> ABOUT THIS EXERCISE
Using the blog text on padded longswords, decide whether each statement agrees with it. Reply yes or no to each one and quote the deciding words exactly.
1. The group practices in an indoor hall.
2. The 5" pieces were left unglued in the vertical holes.
3. The cross hilt was spray painted black.

> DOCUMENT SEGMENT
'''
Wednesday, December 31, 2008

Some of the group

These are a couple of pictures we took last Saturday. So far we don't have an inside place to practice so we do it in the driveway of my place. It was about 34 degrees when we started. You can see the snow on the mountains to the South of us. We have the Duncan clan with Mark and his sons Adam and Josh. They are holding nylon wasters from The Dwarven Smithy. ( More about them later. Aaron Miller and I are playing with the two padded swords I'd finished that morning.

Padded longswords

Okay, here's another padded sword. This one is a long sword, patterned after a real one I have using approximately the same dimensions. Like the previous sword we use 3/4" schedule 40 PVC. For this one, you'll need: one 4' - 3/4" PVC and two 5" lengths of 3/4" PVC, one 4' -3/4" wood dowel, one 3/4" quad connecter and two 3/4" caps, 37" of pipe insulation, one chair leg cap, duct tape, electrical tape and sports wrap.

Cut the 4' PVC into two parts. The long end is 36" and the short end is 12". If you like the handle longer, start with a longer piece of PVC!
I used PVC cement to glue the vertical pieces into the quad connector. Put the caps on the ends of the 5" pieces and put them in the vertical holes. I didn't glue them in because it was a tight fit and if they break it will be easier to replace them.
I spray painted the cross hilt because I didn't want them white. All I had was green, your choice may vary! Put the insulation on using the same method as in the previous sword. Slide the wood dowel into the PVC. You'll find that there is now about a 1" space at the end. You can use a short piece of wood to make up the difference or even metal to help with the balance. Put the chair leg cap on and you're ready to tape. I find that if I overlap the duct tape it helps hold the insulation in place. Up one side and down the other, then repeat. Two passes will cover it well.
Use the electrical tape around the overlapped duct tape just above the cross hilt. You can use the electrical tape to wrap the handle or go to a sporting goods store and buy some sports wrap, the kind you'd use on a tennis racket handle. It makes for a very nice grip. And there you go, another training sword! Make sure you wear safety goggles at least, better to wear head protection as well. Have fun!
'''
> GIVEN ENTRIES
'''
compound & space group & theory & result \\
\hline
triclinic BaCuCo2F8 & P-1 & r2SCAN+U shifted to the HSE06 gap & refractive index at 589 nm (at 32° from a) 1.48; refractive index at 589 nm (at 43° from b) 1.55; refractive index at 589 nm (at 27° from c) 1.56 \\
tetragonal YBiV2O8 & I-4m2 & r2SCAN shifted to the HSE06 gap & refractive index at 589 nm (across c) 2.16; refractive index at 589 nm (along c) 2.38 \\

Computed values

Q: What does DFT-r2SCAN give for BeCdO2 (space group Pna21, orthorhombic)?
A: The electron effective mass along b is 0.31 m₀, the electron m* (∥ c) is 0.35 m₀ and the effective electron mass in the a direction is 0.38 m₀.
'''
> ANSWER SPACE
1. No: "So far we don't have an inside place to practice so we do it in the driveway of my place."
2. Yes: "I didn't glue them in because it was a tight fit"
3. No: "All I had was green"